Right. The G4EB2 does not have the EB1 counting chip, so it cant do any on brain counting.
Right. The lack of the counting chip does not change the brain scan rate. In the case of the EB1 think of the digital input modules going directly into the counting chip, so the counting function has nothing to do with the scan speed or TCP/IP load on the brain. Regardless, the [I]scan speed[/I] for the event reactions etc will be the same for an EB2 as an EB1. Its just that at any stage your strategy can ask for the count and will get an accurate number from an EB1.

Cant say about ‘emulating’ a pamux system with an R1… That’s a loaded question. Pamux is really fast. Is the 486 running anything other than DOS? How busy is the network? Remember, every single TCP/IP packet on the network is going to demand CPU cycles from the controller / brain CPU to check it for its MAC address. Thats why we put the ‘0xFFFF F038 0294 | Digital Feature Scan Interval (msec) | 1’ setting in. It used to be possible to ‘swamp’ the TCP/IP stack and since that has a higher priority than the digital or analog scanner, the controller/brain would not poll the point data often enough and you could end up with stale data… So, perhaps now you can see why we cant straight up answer your question on this one… Pamux did not have things like TCP/IP to deal with.
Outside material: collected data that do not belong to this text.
Compound	Symmetry	System	Theory	Remark	Result	observed
In4NP2As	No. 160	-	PET-MAD-S 1.6 (machine-learned potential)	-	atomic volume 23.6 Å^3/atom	-
Sn3Eu	No. 123	-	r²SCAN	-	near-Fermi-level density of states (DOS, window half-width ≈ 0.4 eV) 0.735 states/eV per atom; largest local spin magnetic moment μ_spin 6.824 μB	-
PbGaIn10	No. 5	-	PET-OMAD-S (machine-learned potential)	without LO-TO splitting	ω_max(Γ) 120 cm-1	-
Pb3S2Se	No. 71	-	PBEsol	-	calculated Eg (direct) 0.164 eV	-
wurtzite boron phosphide	-	uniaxial [11-20] strain of -3%	PBE	-	unit-cell parameter a 3.185 Å; unit-cell parameter c 5.310 Å; theoretical density 3.029 g/cm3; nearest-neighbor distance averaged over all atoms 1.935 Å; shortest B–neighbor distance in the first coordination shell 1.935 Å; distance from boron to the furthest atom in its first coordination sphere 1.980 Å	unstrained BP (sphalerite, F-43m): density = 2.97 g/cm³ (theoretical (X-ray) density)
MgZnSc4O8	F-43m	-	SevenNet-0 (machine-learned potential)	-	lowest optical phonon frequency at Γ (imaginary shown as negative) 118.2 cm-1	-
Cu2AgBr3	No. 63	-	MACE-MPA-0 (machine-learned potential)	without LO-TO splitting	ω_max(Γ) 207 cm-1	-
Na4H3F	No. 221	-	rev-vdW-DF2	-	calculated energy gap 3.98 eV	-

DFT results

S substituting for Cl (SCl) in cubic Cl6Fr2Ta (space group Fm-3m) (site fraction 1/24) was studied in r²SCAN+SOC, where its electronic density of states near the Fermi level (within about 0.4 eV) equals 0.605 states/eV per atom.
monoclinic AgCNO (space group P21/m) was studied in r²SCAN+D3(BJ)-ATM, where its computed widest gap in the density of states around EF equals 3.359 eV and its computed HOMO-LUMO energy gap ΔEHL equals 3.359 eV.
Within DFT-LDA, a neutral vacancy on the Ni sublattice (VNi) (site 2 of 2) in trigonal AgIn5Ni2Pd2 (space group P3m1) (30-atom simulation cell) is found to have an electronic density of states near the Fermi level (within about 0.4 eV) of 0.432 states/eV per atom.
A neutral O vacancy (site 5 of 6) in Ca4LuB3O10 (space group Cm) (36-atom cell) was studied in hybrid DFT (HSE06), where its computed widest gap in the density of states around EF equals 3.592 eV and its computed HOMO-LUMO energy gap ΔEHL equals 3.592 eV.
Within DFT (PBEsol), the (100) tetragonal BaGaPd2Sb surface (space group P4/nmm) (t_film = 6.9 Å) is found to have an electronic density of states near the Fermi level (within about 0.2 eV) of 0.831 states/eV per atom.
Within PET-OMat-S (machine-learned potential), Pt substituting for Al (PtAl) in AlC2Ta3 MAX phase (site fraction 1/8) is found to have a substitution energy E_sub of -0.31 eV.
rhombohedral As4Ga4InN (space group R3m) was studied in PET-MAD-S 1.6 (machine-learned potential), where its lowest q = 0 optical phonon frequency ν_opt (minus sign if imaginary) equals 40.99 cm-1.
Within DFT (r2SCAN), a neutral vacancy on the In sublattice (VIn) (11-fold site) in tetragonal In5IrZr (space group P4/mmm) (28-atom host supercell, chemical potentials taken from the elemental phases) is found to have a defect formation enthalpy ΔHf of 0.72 eV.
A neutral Tl-on-Ag antisite defect (TlAg) in cubic AgCl6PdTl2 (space group Fm-3m) (40-atom simulation cell) was studied in DFT-LDA, where its electronic density of states near the Fermi level (within about 0.4 eV) equals 0.223 states/eV per atom.
A (010) film of Ca2VO4 (about 14 Å thick (on the ordered crystal's own axes)) was studied in DFT-LDA, where its electron affinity χ equals 2.47 eV.
Within r²SCAN+rVV10, W substituting for vanadium (W_V) in rhombohedral C4MoTi2V (space group R3m) (site fraction 1/4) is found to have a substitution energy E_sub of 0.91 eV.
Within DFT (PBEsol), Cu substituting for Si (CuSi) in hexagonal O2Si (space group P6322) (site fraction 1/12) is found to have a total spin magnetic moment of the cell of 3 μB and a maximum local spin moment of 1.055 μB.
Within r²SCAN+SOC, the (11-20) rhombohedral C2N2TaTi3 surface (space group R-3m) (t_film = 4.6 Å) is found to have a workfunction of 3.70 eV.
tetragonal CaCs2I4 (space group I4/mmm) was studied in hybrid DFT (HSE06), where its computed band-gap energy equals 4.75 eV.
the (11-20) rhombohedral CHf2In surface (space group R3m) (t_film = 8.2 Å) was studied in DFT (r2SCAN), where its workfunction equals 3.36 eV.
the (001) orthorhombic BeF3Rb surface (space group P212121) (t_film = 6.3 Å) was studied in HSEsol, where its computed minimum direct band gap equals 8.308 eV.
Within DFT (r2SCAN), TaV5W4 (space group P4/mmm) is found to have a computed band-gap energy of 0.00 eV.
the (110) orthorhombic Ag2BaSe2SiTe2 surface (space group Fmm2) (t_film = 14.5 Å) was studied in hybrid DFT (HSE06), where its E_surf equals 0.18 J m⁻².
Within DFT (r2SCAN), Ta substituting for Ti in LiNbO3-type MgTiO3 (space group R3c) (1 in 8) is found to have a total spin magnetic moment of the cell of 0.999 μB and a maximum local spin moment of 0.181 μB.
Within DFT (PBEsol), the (100) orthorhombic Co5Fe2Si surface (space group Pbam) (t_film = 4.8 Å) is found to have a magnetic moment of 1.51 μ_B/atom.
Within DFT (r2SCAN), Pt substituting for Ni (PtNi) in hexagonal Co3CuNi3 (space group P63/m) (site fraction 1/12) is found to have a lattice constant a of 6.615 Å, a lattice parameter c of 4.057 Å, an average distance from the dopant site to its 12 nearest neighbors of 2.542 Å and a per-atom volume change ΔV/V0 of 1.956 %.
Fe substituting for Mn (FeMn) (site 3 of 4) in monoclinic Mn8TaZr3 (space group Cm) (site fraction 1/24) was studied in hybrid DFT (HSE06), where its electronic density of states near the Fermi level (within about 0.4 eV) equals 0.367 states/eV per atom, its DOS spin polarization near EF equals -9.08 %, its total spin magnetic moment of the cell equals 57.14 μB and its maximum local spin moment equals 3.309 μB.
Within DFT (r2SCAN), Sb substituting for Ge (SbGe) in tetragonal Al2AuBaGe (space group I4mm) (site fraction 1/5) is found to have an electronic density of states near the Fermi level (within about 0.4 eV) of 0.298 states/eV per atom.
cubic GeNi2S4 (space group Fd-3m) was studied in PBEsol+DMFT, where its computed band-gap energy equals 0.00 eV.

Cheap, fast, powerful. Pick any two.

Some good questions that got into the nitty gritty of the controller / brain there Barrett. Sure sounds like an interesting application.
Edge case applications are the most risky, and the most rewarding.

Ben.


#3

As I mentioned, in the other post I don’t actually have the job but thought the topic was good for all. The idea here would be to replace the 486 which is a black box as well as the fact they had a couple of hickups and realized it could shut down production for weeks if it fails since 486’s are hard to come by. Since the PC was going to be removed, the only other reasonable alternative is to use an S1 and the G4EB2’s. This eliminates the overwhelmnig bulk of wiring work (6 x 32 points) and I could jus add an R1 (to use as a brain and do any high speed counting required as well as analog. The existing IO except for counting should be fast enough for most operations and the R1 can handle anything that needs to be really fast. My thinking is that if I have to I could use an R1 for any analog and another to handle any discreet counting/really fast discreets by turning off the analog scanner and HD scanner in one and the digital and HD scanner in the other. The cost of an extra R1 or two is not a consideration. Currently the 486 has an analog input card on it and also has an encoder input on it and I guess tells the servo drive the final location or something like that. I would replace the servo drive with something newer (currently EOL) and do the entire postioning in the servo drive, then have an output from the servo drive for final position so the opto system can operate the shear after looking at all permissives. The S1 could then go to the servo and get the positional data for QA via serial.